[[ Exercise text open ]]

Next day the plan was to bike back toward Da Nang, to visit the famous Marble Mountain. This is a large limestone karst, with caves, which has been used as a religious site for centuries. I was soaking wet from the heat of the ride, and there were many tourists already there when we arrived. At the foot of the mountain are dozens of marble statuary shops where they sculpt marble, no longer dug out of Marble Mountain. We climbed the tall carved steps up to the series of caverns which are now temples for various beautiful, ancient statues of Buddha in his various forms. Incense was burning, offerings were made, people were praying, and two French girls were rappelling down one of the faces onto one of the central areas where all this other activity was taking place.

We then took the van to look for Freedom Hill. I told them, as I recalled, it should have been a pretty straight shot inland from the air base, maybe 10km. We worked our way west, gaining altitude, and found a Vietnamese army base on one side of the road, a military cemetery on the other, and a huge digging (just for dirt) operation northeast of the cemetery. We asked around, and people were saying that indeed there had been a large American base up there. Looking down, I could see the lay of the land, some flat areas of rice that had not succumbed to urban sprawl that looked very familiar, down to a small, colorful pagoda that looked like one I had seen back then. As I said previously, Da Nang and Freedom Hill were not as meaningful to me as Bastogne, so I was not too disappointed that we could not find the exact spot where I used to sit and pick ticks off of the unfortunate dogs that wandered around the neighborhood of hootches.

[[ Exercise text closed ]]

### Problem statement
In the travel account about Marble Mountain and Freedom Hill, what did the group find on the other side of the road from the Vietnamese army base?

[[ Dataset excerpts open ]]

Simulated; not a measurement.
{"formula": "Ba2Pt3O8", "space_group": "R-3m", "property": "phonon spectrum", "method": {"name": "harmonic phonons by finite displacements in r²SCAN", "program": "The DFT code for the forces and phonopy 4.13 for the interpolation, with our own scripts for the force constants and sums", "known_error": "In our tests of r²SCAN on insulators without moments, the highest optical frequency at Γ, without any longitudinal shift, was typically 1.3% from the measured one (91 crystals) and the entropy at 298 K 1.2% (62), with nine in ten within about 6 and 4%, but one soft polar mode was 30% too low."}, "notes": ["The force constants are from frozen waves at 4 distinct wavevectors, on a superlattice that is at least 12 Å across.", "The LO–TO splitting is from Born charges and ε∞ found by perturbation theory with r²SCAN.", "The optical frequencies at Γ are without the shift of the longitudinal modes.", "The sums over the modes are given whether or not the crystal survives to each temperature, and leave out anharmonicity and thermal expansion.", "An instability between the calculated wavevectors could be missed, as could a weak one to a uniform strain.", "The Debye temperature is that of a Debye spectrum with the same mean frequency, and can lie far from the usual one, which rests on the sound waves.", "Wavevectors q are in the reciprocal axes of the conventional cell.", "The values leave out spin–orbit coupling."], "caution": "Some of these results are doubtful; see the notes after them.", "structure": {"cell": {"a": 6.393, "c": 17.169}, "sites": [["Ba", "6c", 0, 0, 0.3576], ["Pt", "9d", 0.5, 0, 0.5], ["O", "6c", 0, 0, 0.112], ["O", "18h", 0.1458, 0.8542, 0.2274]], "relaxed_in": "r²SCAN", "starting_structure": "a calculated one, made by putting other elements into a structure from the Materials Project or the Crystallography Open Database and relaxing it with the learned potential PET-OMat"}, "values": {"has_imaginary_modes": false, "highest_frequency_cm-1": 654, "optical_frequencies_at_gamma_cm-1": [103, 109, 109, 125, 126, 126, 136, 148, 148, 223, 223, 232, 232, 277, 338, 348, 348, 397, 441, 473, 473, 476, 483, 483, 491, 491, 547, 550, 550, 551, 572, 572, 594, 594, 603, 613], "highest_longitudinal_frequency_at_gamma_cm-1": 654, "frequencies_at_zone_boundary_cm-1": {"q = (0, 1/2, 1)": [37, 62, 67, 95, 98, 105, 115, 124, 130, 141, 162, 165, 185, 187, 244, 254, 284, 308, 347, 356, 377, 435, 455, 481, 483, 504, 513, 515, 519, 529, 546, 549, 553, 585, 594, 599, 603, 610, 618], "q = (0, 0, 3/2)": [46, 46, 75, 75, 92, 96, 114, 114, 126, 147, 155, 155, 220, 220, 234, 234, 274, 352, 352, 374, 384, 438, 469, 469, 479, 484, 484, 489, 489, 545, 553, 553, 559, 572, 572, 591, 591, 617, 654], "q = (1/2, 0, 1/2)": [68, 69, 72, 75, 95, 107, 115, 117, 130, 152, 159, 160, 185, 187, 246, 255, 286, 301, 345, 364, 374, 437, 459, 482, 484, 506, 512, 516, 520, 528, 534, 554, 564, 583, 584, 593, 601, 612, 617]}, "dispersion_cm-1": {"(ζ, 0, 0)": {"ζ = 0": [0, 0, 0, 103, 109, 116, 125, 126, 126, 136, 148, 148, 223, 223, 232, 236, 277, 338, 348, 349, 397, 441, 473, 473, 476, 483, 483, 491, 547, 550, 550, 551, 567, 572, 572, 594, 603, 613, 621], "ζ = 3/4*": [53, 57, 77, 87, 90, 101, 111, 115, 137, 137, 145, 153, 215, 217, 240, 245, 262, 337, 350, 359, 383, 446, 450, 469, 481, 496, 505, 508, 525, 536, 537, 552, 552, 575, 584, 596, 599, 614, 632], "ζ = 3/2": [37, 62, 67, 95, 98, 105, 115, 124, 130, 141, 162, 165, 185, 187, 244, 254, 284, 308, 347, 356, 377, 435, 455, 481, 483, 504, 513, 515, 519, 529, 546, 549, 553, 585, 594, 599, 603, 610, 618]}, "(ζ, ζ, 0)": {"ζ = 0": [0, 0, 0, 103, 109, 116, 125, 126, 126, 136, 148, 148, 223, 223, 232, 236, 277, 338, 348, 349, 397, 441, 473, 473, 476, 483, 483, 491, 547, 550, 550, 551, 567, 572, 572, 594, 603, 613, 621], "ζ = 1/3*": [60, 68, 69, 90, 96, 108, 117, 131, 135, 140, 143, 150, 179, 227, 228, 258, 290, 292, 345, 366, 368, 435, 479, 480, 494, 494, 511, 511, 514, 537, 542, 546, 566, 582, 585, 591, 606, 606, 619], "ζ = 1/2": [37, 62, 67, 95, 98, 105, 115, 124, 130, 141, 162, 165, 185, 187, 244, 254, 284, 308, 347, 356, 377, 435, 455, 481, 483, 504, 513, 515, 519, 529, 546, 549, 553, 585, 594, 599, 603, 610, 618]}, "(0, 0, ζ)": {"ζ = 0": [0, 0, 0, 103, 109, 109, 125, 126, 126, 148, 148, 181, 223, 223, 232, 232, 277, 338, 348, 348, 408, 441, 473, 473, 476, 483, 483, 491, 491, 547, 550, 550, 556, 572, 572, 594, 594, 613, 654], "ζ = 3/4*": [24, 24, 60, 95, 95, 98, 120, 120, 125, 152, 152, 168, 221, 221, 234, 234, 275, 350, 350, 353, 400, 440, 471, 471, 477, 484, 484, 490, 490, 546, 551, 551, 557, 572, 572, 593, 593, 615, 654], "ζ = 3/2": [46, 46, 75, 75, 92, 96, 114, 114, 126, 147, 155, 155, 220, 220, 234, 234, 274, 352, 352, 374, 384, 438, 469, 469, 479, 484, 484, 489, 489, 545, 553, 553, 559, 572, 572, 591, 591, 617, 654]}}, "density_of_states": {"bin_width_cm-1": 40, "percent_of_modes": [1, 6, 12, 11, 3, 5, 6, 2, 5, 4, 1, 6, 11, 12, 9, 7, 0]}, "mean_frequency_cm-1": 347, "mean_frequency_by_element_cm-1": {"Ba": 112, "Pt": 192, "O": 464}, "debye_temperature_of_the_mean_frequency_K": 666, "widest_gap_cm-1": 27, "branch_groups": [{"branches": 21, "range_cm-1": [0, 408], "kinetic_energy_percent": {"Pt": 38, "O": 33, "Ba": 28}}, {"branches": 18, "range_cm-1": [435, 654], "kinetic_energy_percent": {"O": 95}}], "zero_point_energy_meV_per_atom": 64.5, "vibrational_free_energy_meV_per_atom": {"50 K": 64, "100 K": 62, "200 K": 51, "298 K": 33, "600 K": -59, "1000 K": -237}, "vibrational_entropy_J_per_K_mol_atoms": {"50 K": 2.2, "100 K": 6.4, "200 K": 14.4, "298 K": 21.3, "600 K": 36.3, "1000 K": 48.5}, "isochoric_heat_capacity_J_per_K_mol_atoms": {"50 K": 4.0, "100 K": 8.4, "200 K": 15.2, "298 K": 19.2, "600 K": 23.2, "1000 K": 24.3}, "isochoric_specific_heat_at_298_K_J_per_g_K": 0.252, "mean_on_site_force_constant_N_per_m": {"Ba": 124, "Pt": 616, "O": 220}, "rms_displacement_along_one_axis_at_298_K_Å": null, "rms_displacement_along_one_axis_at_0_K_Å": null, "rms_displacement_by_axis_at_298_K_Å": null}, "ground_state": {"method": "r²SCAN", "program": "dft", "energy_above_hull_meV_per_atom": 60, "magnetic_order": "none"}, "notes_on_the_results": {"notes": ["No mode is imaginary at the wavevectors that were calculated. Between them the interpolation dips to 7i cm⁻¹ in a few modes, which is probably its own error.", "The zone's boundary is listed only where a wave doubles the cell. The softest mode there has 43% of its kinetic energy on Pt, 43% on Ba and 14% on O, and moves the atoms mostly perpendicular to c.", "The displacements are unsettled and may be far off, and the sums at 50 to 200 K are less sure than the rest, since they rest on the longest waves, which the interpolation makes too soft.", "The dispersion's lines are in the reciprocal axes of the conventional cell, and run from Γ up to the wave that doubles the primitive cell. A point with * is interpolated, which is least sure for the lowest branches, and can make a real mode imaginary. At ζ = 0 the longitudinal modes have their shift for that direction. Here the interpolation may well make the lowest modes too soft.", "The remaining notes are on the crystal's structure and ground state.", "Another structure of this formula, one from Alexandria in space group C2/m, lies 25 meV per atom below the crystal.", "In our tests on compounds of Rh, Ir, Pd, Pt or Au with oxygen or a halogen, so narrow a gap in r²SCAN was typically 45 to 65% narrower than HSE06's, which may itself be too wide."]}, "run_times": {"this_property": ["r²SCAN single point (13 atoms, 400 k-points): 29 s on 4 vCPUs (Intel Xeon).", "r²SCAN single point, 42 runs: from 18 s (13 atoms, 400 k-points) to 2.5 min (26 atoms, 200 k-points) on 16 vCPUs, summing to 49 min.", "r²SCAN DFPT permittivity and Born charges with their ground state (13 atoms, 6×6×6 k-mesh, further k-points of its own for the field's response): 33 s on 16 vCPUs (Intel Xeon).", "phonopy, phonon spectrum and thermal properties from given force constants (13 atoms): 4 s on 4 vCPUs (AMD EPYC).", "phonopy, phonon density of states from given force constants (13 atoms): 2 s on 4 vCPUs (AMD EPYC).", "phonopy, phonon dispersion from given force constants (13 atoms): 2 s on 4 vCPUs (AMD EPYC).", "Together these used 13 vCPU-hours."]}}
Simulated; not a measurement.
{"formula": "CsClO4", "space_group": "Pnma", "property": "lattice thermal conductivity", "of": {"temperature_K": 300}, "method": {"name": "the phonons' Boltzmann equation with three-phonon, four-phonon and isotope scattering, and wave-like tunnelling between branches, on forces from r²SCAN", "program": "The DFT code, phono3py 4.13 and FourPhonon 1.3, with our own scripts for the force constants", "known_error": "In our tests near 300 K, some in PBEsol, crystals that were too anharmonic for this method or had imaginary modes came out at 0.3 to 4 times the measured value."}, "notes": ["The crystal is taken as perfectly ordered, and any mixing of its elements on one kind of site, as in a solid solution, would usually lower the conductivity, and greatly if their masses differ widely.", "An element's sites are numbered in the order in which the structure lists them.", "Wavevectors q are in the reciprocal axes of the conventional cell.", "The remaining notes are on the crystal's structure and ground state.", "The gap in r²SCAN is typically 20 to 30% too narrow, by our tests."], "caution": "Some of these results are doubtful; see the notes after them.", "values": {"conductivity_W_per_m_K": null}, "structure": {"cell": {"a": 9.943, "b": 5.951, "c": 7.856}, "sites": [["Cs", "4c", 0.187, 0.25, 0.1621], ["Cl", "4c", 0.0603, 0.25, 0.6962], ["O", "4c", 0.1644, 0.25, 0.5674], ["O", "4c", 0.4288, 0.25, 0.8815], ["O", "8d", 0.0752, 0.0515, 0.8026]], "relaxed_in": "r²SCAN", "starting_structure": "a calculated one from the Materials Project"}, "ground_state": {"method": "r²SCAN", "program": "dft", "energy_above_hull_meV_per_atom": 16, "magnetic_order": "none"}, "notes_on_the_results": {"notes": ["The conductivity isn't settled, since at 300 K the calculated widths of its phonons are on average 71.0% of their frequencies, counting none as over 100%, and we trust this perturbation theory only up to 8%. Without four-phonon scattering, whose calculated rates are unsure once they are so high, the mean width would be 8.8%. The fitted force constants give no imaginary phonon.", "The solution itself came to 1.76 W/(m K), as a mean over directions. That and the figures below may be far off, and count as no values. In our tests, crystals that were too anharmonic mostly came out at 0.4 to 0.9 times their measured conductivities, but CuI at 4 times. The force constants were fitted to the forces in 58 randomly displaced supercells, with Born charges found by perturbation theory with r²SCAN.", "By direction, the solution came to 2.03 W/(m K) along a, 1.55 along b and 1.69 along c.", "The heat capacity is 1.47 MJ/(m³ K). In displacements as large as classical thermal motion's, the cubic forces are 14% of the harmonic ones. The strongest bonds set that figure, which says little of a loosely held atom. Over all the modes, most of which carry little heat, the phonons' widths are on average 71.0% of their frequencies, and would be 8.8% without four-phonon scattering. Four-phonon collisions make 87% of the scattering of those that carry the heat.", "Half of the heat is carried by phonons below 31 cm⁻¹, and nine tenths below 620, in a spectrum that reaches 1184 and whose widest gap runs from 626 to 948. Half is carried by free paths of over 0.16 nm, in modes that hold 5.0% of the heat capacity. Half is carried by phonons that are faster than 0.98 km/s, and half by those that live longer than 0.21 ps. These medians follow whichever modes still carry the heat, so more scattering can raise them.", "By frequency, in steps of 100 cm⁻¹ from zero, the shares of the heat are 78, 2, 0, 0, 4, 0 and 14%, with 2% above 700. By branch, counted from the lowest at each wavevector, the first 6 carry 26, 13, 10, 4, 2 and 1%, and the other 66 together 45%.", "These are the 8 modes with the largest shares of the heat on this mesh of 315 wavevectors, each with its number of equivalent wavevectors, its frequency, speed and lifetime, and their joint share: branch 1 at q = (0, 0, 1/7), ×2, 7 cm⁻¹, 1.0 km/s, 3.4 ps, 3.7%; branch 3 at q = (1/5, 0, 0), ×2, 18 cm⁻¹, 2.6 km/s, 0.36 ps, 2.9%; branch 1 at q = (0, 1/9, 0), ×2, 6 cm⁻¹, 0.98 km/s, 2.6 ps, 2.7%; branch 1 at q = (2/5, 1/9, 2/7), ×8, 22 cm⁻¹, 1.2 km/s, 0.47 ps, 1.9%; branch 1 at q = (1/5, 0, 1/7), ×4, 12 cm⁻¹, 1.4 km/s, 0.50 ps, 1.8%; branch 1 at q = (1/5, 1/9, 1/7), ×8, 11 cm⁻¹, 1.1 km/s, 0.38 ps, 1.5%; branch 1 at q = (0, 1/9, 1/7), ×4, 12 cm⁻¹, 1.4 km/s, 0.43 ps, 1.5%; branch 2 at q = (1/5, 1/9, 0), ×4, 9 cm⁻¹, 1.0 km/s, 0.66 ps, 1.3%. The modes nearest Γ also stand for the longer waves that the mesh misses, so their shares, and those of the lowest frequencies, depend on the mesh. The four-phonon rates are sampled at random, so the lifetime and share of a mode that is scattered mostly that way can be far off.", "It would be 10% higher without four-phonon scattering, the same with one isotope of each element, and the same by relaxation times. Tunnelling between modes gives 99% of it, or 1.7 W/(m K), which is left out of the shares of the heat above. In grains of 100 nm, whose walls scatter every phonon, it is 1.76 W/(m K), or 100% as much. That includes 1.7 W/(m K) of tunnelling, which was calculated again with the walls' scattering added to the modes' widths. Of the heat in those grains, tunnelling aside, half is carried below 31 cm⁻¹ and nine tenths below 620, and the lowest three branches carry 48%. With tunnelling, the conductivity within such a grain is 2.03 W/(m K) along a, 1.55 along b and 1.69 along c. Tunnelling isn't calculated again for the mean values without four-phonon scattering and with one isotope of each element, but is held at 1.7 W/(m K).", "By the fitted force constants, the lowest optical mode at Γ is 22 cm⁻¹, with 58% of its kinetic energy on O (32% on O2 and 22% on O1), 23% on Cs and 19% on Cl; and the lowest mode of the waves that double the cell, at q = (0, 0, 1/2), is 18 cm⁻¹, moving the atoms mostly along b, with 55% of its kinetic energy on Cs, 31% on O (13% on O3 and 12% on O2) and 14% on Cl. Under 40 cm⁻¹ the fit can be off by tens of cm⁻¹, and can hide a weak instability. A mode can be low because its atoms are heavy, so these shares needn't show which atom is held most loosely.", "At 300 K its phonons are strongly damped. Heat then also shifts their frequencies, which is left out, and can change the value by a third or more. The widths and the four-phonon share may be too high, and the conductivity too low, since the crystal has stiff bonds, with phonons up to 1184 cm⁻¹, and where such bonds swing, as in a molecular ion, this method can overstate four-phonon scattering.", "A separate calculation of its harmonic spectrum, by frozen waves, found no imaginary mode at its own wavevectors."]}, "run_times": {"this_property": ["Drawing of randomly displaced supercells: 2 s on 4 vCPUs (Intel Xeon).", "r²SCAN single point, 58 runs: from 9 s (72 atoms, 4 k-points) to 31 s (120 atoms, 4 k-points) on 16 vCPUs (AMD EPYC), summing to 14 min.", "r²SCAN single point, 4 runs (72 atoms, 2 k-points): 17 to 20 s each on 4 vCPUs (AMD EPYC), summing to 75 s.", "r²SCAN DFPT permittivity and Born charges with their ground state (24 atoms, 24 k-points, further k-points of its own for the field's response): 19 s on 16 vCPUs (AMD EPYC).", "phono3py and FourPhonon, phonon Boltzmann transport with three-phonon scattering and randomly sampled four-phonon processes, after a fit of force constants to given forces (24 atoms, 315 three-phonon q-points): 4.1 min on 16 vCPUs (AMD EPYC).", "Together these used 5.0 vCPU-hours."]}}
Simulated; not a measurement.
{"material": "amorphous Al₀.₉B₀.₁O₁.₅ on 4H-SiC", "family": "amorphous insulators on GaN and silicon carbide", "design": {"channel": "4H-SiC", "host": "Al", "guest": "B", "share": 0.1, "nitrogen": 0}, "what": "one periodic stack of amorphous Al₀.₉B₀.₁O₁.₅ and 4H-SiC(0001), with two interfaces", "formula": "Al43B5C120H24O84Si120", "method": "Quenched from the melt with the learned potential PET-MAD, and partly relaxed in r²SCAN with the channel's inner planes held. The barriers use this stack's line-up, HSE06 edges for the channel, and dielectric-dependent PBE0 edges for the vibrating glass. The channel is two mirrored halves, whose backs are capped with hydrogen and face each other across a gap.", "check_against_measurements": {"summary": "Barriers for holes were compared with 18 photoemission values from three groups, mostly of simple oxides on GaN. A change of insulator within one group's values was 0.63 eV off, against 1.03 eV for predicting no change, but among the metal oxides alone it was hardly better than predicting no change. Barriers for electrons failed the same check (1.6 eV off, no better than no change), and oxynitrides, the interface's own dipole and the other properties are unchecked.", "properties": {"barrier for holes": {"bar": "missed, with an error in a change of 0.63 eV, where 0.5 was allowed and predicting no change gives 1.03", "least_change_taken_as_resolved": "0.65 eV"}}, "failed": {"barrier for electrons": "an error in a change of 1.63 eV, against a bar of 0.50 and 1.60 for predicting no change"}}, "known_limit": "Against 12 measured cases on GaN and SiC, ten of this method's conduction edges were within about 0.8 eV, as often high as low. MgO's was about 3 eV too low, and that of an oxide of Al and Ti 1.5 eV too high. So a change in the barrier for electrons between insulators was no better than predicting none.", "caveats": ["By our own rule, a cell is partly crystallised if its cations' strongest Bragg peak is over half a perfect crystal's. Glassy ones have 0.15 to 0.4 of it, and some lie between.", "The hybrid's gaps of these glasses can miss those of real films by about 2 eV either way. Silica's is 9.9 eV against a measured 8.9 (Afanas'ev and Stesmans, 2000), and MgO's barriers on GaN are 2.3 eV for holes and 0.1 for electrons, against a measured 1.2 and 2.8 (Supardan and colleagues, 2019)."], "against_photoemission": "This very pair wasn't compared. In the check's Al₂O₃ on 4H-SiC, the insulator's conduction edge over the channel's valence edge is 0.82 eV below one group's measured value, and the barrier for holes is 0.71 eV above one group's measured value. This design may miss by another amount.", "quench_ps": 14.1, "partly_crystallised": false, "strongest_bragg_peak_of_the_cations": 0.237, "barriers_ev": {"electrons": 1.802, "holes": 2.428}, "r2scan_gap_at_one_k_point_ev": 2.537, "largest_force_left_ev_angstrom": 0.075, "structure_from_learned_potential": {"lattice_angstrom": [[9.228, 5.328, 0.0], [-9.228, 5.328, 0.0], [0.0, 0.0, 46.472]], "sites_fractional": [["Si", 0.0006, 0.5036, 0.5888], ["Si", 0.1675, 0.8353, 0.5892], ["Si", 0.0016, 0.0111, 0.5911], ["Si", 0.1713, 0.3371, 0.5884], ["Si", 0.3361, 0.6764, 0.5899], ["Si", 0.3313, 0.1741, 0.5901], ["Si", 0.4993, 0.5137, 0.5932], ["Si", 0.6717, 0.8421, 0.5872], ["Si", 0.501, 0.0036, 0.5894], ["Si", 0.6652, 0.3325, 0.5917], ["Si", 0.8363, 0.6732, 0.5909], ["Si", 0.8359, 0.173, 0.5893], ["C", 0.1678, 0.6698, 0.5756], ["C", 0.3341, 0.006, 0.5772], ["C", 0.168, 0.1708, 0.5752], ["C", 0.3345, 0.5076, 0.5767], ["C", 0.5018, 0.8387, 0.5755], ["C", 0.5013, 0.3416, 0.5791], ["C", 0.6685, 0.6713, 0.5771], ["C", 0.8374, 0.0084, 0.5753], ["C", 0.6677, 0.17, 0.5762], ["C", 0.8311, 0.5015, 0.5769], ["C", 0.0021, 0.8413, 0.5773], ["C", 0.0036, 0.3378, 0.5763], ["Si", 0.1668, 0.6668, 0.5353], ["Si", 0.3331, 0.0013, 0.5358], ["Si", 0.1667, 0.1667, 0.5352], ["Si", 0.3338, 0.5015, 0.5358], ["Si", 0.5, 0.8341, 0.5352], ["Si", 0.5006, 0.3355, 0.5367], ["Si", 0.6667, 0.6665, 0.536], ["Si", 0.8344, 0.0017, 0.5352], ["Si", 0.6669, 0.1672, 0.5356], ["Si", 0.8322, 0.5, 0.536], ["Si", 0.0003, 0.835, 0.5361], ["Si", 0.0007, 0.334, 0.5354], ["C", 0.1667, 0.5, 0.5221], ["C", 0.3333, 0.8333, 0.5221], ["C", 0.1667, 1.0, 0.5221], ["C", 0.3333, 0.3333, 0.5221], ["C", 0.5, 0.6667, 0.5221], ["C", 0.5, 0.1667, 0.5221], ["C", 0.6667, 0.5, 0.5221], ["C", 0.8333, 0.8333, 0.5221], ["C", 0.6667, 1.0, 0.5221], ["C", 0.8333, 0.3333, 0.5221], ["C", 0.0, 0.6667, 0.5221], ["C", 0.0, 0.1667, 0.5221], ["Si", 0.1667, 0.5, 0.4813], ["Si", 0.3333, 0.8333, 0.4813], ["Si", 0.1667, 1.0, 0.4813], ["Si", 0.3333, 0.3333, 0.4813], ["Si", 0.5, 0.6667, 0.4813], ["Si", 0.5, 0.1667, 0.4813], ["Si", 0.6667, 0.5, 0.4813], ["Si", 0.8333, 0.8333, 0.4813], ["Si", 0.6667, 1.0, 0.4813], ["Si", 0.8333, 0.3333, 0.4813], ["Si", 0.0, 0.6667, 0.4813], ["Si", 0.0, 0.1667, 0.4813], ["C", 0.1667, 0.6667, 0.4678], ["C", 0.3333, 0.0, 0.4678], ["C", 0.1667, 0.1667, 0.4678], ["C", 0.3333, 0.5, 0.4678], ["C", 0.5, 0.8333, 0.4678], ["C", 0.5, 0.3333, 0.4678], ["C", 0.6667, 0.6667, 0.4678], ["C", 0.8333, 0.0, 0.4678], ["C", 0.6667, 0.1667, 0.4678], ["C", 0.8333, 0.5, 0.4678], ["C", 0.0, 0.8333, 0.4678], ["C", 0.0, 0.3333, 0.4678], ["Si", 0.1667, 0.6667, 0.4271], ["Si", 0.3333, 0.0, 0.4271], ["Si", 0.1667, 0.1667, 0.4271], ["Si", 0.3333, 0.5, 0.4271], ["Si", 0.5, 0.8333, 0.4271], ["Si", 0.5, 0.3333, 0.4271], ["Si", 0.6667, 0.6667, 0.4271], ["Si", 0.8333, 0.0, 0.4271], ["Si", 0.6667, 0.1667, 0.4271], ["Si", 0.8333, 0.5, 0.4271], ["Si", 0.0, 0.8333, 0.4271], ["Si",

[[ Dataset excerpts closed ]]

### Finished exercise
A military cemetery.